YOUR ASSIGNMENT:
Return the run of lines below that opens with the line containing "171 GPa & - \\" and closes with the line containing "Al2GaTe3 & C2/m", keeping each one exact.

[Records from a data collection]
************

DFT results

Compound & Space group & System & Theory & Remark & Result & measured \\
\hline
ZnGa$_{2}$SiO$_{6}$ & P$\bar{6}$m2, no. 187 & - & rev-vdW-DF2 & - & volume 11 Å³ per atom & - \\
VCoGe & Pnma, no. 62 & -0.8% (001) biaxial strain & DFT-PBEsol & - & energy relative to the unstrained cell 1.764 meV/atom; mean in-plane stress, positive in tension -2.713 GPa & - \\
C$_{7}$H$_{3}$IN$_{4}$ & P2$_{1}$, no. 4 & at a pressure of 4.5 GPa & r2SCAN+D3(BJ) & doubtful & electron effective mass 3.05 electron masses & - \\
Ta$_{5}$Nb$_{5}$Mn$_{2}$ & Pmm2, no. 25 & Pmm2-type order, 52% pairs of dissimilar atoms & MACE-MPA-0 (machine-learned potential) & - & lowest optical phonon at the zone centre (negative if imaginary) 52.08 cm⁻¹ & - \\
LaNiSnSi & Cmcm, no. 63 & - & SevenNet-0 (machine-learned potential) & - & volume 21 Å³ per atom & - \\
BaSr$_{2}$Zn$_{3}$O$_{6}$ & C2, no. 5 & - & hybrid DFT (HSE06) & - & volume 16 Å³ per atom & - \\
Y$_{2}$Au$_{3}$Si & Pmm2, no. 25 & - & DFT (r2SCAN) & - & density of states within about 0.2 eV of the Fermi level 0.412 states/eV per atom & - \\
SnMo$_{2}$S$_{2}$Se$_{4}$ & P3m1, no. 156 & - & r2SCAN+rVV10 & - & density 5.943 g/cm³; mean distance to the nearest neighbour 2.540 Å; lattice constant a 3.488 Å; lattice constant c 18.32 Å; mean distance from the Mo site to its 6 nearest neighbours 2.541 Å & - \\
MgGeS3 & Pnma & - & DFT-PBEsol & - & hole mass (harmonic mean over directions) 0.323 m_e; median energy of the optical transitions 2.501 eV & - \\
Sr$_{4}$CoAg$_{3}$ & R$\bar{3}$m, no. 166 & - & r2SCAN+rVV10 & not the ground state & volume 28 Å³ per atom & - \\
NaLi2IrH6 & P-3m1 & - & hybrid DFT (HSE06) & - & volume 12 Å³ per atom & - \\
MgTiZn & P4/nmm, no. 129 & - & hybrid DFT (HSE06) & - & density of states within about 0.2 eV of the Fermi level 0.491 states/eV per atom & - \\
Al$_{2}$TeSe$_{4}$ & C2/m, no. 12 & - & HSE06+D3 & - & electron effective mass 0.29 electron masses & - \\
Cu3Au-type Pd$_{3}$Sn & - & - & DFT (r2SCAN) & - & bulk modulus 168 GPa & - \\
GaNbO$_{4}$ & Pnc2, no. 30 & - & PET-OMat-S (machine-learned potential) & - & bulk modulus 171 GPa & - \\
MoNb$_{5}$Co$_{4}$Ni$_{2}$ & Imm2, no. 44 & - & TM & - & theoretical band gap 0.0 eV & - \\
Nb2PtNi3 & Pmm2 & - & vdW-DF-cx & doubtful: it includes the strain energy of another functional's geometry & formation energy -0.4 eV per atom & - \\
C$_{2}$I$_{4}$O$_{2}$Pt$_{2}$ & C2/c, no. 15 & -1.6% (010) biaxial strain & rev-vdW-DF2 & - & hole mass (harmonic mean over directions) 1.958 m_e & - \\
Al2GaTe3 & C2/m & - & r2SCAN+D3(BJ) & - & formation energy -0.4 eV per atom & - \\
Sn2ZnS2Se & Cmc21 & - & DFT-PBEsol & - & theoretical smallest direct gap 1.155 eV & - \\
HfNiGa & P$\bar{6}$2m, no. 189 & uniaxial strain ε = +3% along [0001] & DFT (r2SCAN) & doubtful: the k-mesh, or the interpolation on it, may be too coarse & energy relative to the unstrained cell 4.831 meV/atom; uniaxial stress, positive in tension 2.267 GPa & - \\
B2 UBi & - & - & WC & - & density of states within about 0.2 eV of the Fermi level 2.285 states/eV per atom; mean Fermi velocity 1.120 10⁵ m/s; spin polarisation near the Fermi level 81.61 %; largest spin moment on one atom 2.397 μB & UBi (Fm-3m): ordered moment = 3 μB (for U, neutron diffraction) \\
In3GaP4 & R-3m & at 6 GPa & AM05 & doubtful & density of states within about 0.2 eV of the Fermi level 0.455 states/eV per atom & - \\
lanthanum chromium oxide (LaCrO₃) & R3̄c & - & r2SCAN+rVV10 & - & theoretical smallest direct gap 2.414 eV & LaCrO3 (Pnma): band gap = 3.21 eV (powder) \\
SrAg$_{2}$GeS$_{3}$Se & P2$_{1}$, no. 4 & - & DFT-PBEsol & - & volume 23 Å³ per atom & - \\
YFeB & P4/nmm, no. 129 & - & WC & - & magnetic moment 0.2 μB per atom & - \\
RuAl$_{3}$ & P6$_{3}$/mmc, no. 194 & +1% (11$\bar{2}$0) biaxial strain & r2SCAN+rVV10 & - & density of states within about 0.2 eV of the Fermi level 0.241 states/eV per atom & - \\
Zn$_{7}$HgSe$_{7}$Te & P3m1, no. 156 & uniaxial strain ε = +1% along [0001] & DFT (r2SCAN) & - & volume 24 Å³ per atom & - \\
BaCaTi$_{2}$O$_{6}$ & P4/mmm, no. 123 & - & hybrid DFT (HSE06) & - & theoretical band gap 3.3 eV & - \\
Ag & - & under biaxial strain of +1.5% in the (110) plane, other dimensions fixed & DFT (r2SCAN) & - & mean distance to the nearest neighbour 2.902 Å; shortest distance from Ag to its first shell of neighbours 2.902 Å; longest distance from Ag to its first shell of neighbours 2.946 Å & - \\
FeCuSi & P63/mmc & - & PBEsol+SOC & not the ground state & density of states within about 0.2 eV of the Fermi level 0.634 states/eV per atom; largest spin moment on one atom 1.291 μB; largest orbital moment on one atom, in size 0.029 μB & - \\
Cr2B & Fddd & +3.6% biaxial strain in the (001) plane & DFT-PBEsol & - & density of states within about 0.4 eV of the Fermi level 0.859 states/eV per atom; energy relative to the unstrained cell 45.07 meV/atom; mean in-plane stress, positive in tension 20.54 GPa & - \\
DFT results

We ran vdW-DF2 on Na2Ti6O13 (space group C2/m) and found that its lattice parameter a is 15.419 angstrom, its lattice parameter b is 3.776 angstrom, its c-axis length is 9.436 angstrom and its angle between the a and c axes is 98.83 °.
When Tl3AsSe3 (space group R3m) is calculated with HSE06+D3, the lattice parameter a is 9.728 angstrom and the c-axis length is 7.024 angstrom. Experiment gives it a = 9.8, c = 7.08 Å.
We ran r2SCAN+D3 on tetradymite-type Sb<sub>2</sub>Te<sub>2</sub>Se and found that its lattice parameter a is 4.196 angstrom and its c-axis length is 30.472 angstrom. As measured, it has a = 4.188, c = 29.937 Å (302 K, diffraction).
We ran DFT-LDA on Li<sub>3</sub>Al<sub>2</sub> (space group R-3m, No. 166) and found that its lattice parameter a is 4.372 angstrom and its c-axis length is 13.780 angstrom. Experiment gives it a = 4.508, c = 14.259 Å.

************

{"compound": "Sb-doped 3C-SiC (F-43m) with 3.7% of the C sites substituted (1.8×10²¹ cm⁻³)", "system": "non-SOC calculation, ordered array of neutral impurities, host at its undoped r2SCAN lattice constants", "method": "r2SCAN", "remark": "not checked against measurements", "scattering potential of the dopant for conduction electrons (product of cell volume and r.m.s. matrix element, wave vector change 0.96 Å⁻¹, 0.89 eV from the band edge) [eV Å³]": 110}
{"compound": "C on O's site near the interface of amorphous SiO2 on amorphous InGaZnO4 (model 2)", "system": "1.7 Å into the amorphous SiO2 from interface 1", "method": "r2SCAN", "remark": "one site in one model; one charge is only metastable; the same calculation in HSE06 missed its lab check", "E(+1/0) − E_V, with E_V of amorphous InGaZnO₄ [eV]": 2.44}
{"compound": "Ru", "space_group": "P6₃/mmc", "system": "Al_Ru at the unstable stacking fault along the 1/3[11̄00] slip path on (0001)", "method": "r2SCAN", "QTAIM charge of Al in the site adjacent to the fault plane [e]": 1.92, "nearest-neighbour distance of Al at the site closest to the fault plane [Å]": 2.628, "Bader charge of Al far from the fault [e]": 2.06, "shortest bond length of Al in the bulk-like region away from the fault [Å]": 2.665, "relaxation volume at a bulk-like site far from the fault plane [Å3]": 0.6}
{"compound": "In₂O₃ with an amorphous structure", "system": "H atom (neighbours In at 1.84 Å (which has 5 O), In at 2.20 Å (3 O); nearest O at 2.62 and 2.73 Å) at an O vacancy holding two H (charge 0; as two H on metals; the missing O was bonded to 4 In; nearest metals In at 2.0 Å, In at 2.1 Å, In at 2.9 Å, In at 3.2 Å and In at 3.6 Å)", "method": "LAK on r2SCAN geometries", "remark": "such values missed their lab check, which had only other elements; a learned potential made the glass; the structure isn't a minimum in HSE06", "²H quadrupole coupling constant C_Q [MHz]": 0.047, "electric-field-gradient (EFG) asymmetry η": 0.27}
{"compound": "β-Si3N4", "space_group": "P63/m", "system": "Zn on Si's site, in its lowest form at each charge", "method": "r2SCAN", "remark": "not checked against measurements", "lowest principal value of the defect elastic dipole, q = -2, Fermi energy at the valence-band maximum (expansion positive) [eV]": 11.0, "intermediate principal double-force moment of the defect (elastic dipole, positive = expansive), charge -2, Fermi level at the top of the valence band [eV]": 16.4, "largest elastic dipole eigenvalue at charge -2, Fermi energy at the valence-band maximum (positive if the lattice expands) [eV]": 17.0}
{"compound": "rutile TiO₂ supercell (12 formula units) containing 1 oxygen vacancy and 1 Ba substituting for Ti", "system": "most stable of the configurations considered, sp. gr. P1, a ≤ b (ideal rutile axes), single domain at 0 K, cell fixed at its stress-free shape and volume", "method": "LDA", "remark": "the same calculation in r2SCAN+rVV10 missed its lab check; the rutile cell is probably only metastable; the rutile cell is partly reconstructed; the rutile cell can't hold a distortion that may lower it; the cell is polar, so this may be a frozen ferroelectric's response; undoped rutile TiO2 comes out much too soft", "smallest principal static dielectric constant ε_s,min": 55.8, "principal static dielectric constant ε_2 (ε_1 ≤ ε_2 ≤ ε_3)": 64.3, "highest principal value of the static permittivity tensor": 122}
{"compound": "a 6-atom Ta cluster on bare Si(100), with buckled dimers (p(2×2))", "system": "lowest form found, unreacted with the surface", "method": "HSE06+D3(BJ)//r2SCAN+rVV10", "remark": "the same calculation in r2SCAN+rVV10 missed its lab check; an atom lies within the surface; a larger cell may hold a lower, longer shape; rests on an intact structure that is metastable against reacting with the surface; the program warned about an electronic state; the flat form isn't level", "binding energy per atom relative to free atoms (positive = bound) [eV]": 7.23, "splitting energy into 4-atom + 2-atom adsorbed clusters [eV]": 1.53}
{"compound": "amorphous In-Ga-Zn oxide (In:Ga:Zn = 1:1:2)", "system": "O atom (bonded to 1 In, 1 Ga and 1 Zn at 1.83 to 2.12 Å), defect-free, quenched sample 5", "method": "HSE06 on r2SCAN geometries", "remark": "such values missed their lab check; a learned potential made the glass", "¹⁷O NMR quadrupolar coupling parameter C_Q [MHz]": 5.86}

************

WRITTEN REPLY:
GaNbO$_{4}$ & Pnc2, no. 30 & - & PET-OMat-S (machine-learned potential) & - & bulk modulus 171 GPa & - \\
MoNb$_{5}$Co$_{4}$Ni$_{2}$ & Imm2, no. 44 & - & TM & - & theoretical band gap 0.0 eV & - \\
Nb2PtNi3 & Pmm2 & - & vdW-DF-cx & doubtful: it includes the strain energy of another functional's geometry & formation energy -0.4 eV per atom & - \\
C$_{2}$I$_{4}$O$_{2}$Pt$_{2}$ & C2/c, no. 15 & -1.6% (010) biaxial strain & rev-vdW-DF2 & - & hole mass (harmonic mean over directions) 1.958 m_e & - \\
Al2GaTe3 & C2/m & - & r2SCAN+D3(BJ) & - & formation energy -0.4 eV per atom & - \\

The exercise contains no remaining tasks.